Example Input and Desired Output - For example, I only want columns 1, 3, and 4 to be in the output file. The final extract of the columns from the csv file should match the format of the original file. No escape characters should be removed or extra quotes added and such.

Input

"John \"Super\" Doe",25,"123 ABC Street",123-456-7890,"M",A
"Jane, Mary","",132 CBS Street,333-111-5332,"F",B
"Smith \"Jr.\", Jane",35,,555-876-1233,"F",
"Lee, Jack",22,123 Sesame St,"","M",D

Desired Output

"John \"Super\" Doe","123 ABC Street",123-456-7890
"Jane, Mary",132 CBS Street,333-111-5332
"Smith \"Jr.\", Jane",,555-876-1233
"Lee, Jack",123 Sesame St,""

Preliminary Script (awk) - The following is a preliminary script I found that works for the most part, but does not work in one particular instance that I noticed and possibly more that I have not seen or thought of yet

#!/usr/xpg4/bin/awk -f

BEGIN{  OFS = FS = ","  }

/"/{
    for(i=1;i<=NF;i++){
        if($i ~ /^"[^"]+$/){
            for(x=i+1;x<=NF;x++){
                $i=$i","$x
                if($i ~ /"+$/){
                    z = x - (i + 1) + 1
                    for(y=i+1;y<=NF;y++)
                        $y = $(y + z)
                    break
                }
            }
            NF = NF - z
            i=x
        }
    }
print $1,$3,$4
}

The above seems to work well until it comes across a field that contains both escaped double quotes as well as a comma. In that case, the parsing will be off and the output will be incorrect.

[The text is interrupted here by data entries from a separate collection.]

At the DFT-LDA level, neutral antisite S on the Mo sublattice (S_Mo) in MoWSSe3 (P3m1, #156) (24-atom cell, from the pure elements) (remark: doubtful: it includes the strain energy of another functional's geometry) shows a formation energy of 5.6 eV.
At the DFT (PBEsol) level, a neutral O interstitial in HfZrSi2O8 (I-4m2) (36-atom cell, from the pure elements) shows a formation energy of 2.3 eV.
At the SevenNet-0 (machine-learned potential) level, the neutral O interstitial (O_i) in rock-salt titanium nitride (32-atom cell, Ti-rich) shows a formation energy of 1.1 eV.
At the PET-OMat-S (machine-learned potential) level, a neutral C interstitial (C_i) in NbHfTiC3 (P3m1, #156) (24-atom cell, from the pure elements) shows a formation energy of 4.1 eV.
At the PET-OMat-S (machine-learned potential) level, neutral antisite Si on the Co sublattice (Si_Co) in NiCo3Si8 (Pm-3m, #221) (24-atom cell, from the pure elements) shows a formation energy of 3.2 eV.
At the RPBE level, a neutral Ge vacancy defect (Vac_Ge) in Sn2CGe (R3m, #160) (28-atom cell, from the pure elements) (remark: doubtful: it includes the strain energy of another functional's geometry) shows a formation energy of -1.0 eV.
At the PET-OMat-S (machine-learned potential) level, a neutral S vacancy in a sheet of WS2 (36-atom cell, W-rich) shows a formation energy of 1.8 eV.
At the WC level, a neutral Al-on-P antisite (site 1 of 3) in Al4P3As (Pm) (32-atom cell, from the pure elements) (remark: doubtful: it includes the strain energy of another functional's geometry) shows a formation energy of 4.4 eV.
At the PBE+D3 level, a neutral Cd vacancy defect (Vac_Cd) in H2CdO2 (P-3m1, #164) (under -1.6% of biaxial strain in the (0001) plane (on the ordered crystal's own axes), 45-atom cell, from the pure elements) (remark: doubtful: it includes the strain energy of another functional's geometry) shows a formation energy of 4.6 eV.
According to MACE-MPA-0 (machine-learned potential), a neutral Y vacancy defect (Vac_Y) (site 1 of 2) in NbTaY2O8 (C2, #5) (24-atom cell, from the pure elements) has a formation energy of 12.7 eV.
According to PET-OMat-S (machine-learned potential), the neutral Cu interstitial (Cu_i) in Cs2HF (R-3m, #166) (28-atom cell, from the pure elements) has a formation energy of 1.2 eV.
At the PET-OMat-S (machine-learned potential) level, a neutral H interstitial in MgZnF4 (Cmmm) (under -2% of biaxial strain in the (001) plane ({001} on the underlying tetragonal axes), 24-atom cell, from the pure elements) shows a formation energy of 2.9 eV.
At the AM05 level, neutral antisite Nb on the Ta sublattice (Nb_Ta) in NbTaN2 (P-6m2, #187) (48-atom cell, from the pure elements) (remark: doubtful: it includes the strain energy of another functional's geometry) shows a formation energy of -0.1 eV.
At the MACE-MPA-0+D3(BJ) (machine-learned potential) level, a neutral Se vacancy in a sheet of MoSe2 (36-atom cell, Se-rich) shows a formation energy of 2.7 eV.
According to DFT (PBEsol), a neutral Al vacancy defect (Vac_Al) (site 2 of 6) in Al6N5P (Cm, #8) (36-atom cell, from the pure elements) (remark: doubtful: it includes the strain energy of another functional's geometry) has a formation energy of 1.6 eV.
At the rev-vdW-DF2 level, a neutral Se vacancy defect (Vac_Se) in ZrSSe (P3m1, #156) (27-atom cell, from the pure elements) shows a formation energy of 3.0 eV.
At the r2SCAN meta-GGA level, a neutral Ga vacancy in θ-CuGa2 (P4/mmm) (24-atom cell, Cu-rich) shows a formation energy of 1.0 eV.
At the DFT (PBE) level, the neutral C interstitial (C_i) in W3TaN4 (C2, #5) (24-atom cell, from the pure elements) shows a formation energy of 3.7 eV.
At the MACE-MPA-0 (machine-learned potential) level, a neutral In vacancy defect (Vac_In) in InCu2ScO4 (P-3m1, #164) (under -1% of biaxial strain in the (0001) plane, 32-atom cell, from the pure elements) shows a formation energy of 5.1 eV.
At the r2SCAN meta-GGA level, neutral antisite Ga on the Al sublattice (Ga_Al) (site 2 of 3) in AlGaN2 (Cm, #8) (36-atom cell, from the pure elements) shows a formation energy of 2.0 eV.
According to DFT (PBE), neutral antisite Hf on the Ti sublattice (Hf_Ti) (site 2 of 2) in Ti3HfO8 (P-4m2, #115) (48-atom cell, from the pure elements) (remark: doubtful) has a formation energy of -1.3 eV.
According to r2SCAN+SOC, a neutral Ge vacancy defect (Vac_Ge) in Zn4CdCaGe2 (R-3m, #166) (32-atom cell, from the pure elements) (remark: doubtful: it includes the strain energy of another functional's geometry) has a formation energy of 1.1 eV.
At the DFT (PBE) level, a neutral Cl vacancy defect (Vac_Cl) in rock-salt silver chloride (32-atom cell, Ag-rich) shows a formation energy of 0.6 eV.
At the rev-vdW-DF2 level, a neutral Se interstitial in Cd10SSe9 (P1) (40-atom cell, from the pure elements) (remark: doubtful: it includes the strain energy of another functional's geometry) shows a formation energy of 2.0 eV.
At the PBE+D3(BJ) level, a neutral Ga interstitial (Ga_i) in Ga4TeSe2S (P3m1, #156) (32-atom cell, from the pure elements) (remark: doubtful) shows a formation energy of 1.1 eV.
According to r2SCAN+rVV10, a neutral Pb vacancy defect (Vac_Pb) in altaite (lead telluride) (32-atom cell, Pb-rich) (remark: doubtful: it includes the strain energy of another functional's geometry) has a formation energy of 2.4 eV.
According to PBE+D3, neutral antisite Cu on the Ga sublattice (Cu_Ga) in AlGaCu (F-43m, #216) (24-atom cell, from the pure elements) (remark: doubtful: it includes the strain energy of another functional's geometry) has a formation energy of 0.4 eV.
According to DFT (PBEsol), a neutral O vacancy defect (Vac_O) (next to 2 Cu) in Cu5Na3O4 (Cm, #8) (24-atom cell, from the pure elements) has a formation energy of 3.8 eV.
At the r2SCAN meta-GGA level, neutral antisite Al on the P sublattice (Al_P) in aluminum phosphate (I-4, #82) (under -1.5% of biaxial strain in the (001) plane, 48-atom cell, from the pure elements) (remark: doubtful: it includes the strain energy of another functional's geometry) shows a formation energy of 4.7 eV.
At the DFT (PBEsol) level, a neutral Hf vacancy defect (Vac_Hf) in Fe4HfY (F-43m, #216) (24-atom cell, from the pure elements) shows a formation energy of 2.7 eV.
At the MACE-MPA-0 (machine-learned potential) level, a neutral Sr vacancy defect (Vac_Sr) (6-fold site) in Sr2SbCl (P3m1, #156) (36-atom cell, from the pure elements) shows a formation energy of 2.3 eV.
According to DFT (PBE), a neutral Si interstitial (Si_i) in Pt3CoSi4 (Pm, #6) (32-atom cell, from the pure elements) has a formation energy of 3.1 eV.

Question/Comments - I have read that awk is not the best option for parsing through csv files, and perl is suggested. However, I do not know perl at all. I have found some examples of perl scripts, but they do not give the desired output I am looking for and I do not know how to edit the scripts easily for what I want.

As for awk, I am familiar with it and use the basic functionality of it occasionally, but I do not know a lot of the advanced functionality like some of the commands used in the script above. Is my desired output possible just by using awk? If so, would it be possible edit the script above to fix the issue I am having with it? Could someone explain line by line what exactly the script is doing?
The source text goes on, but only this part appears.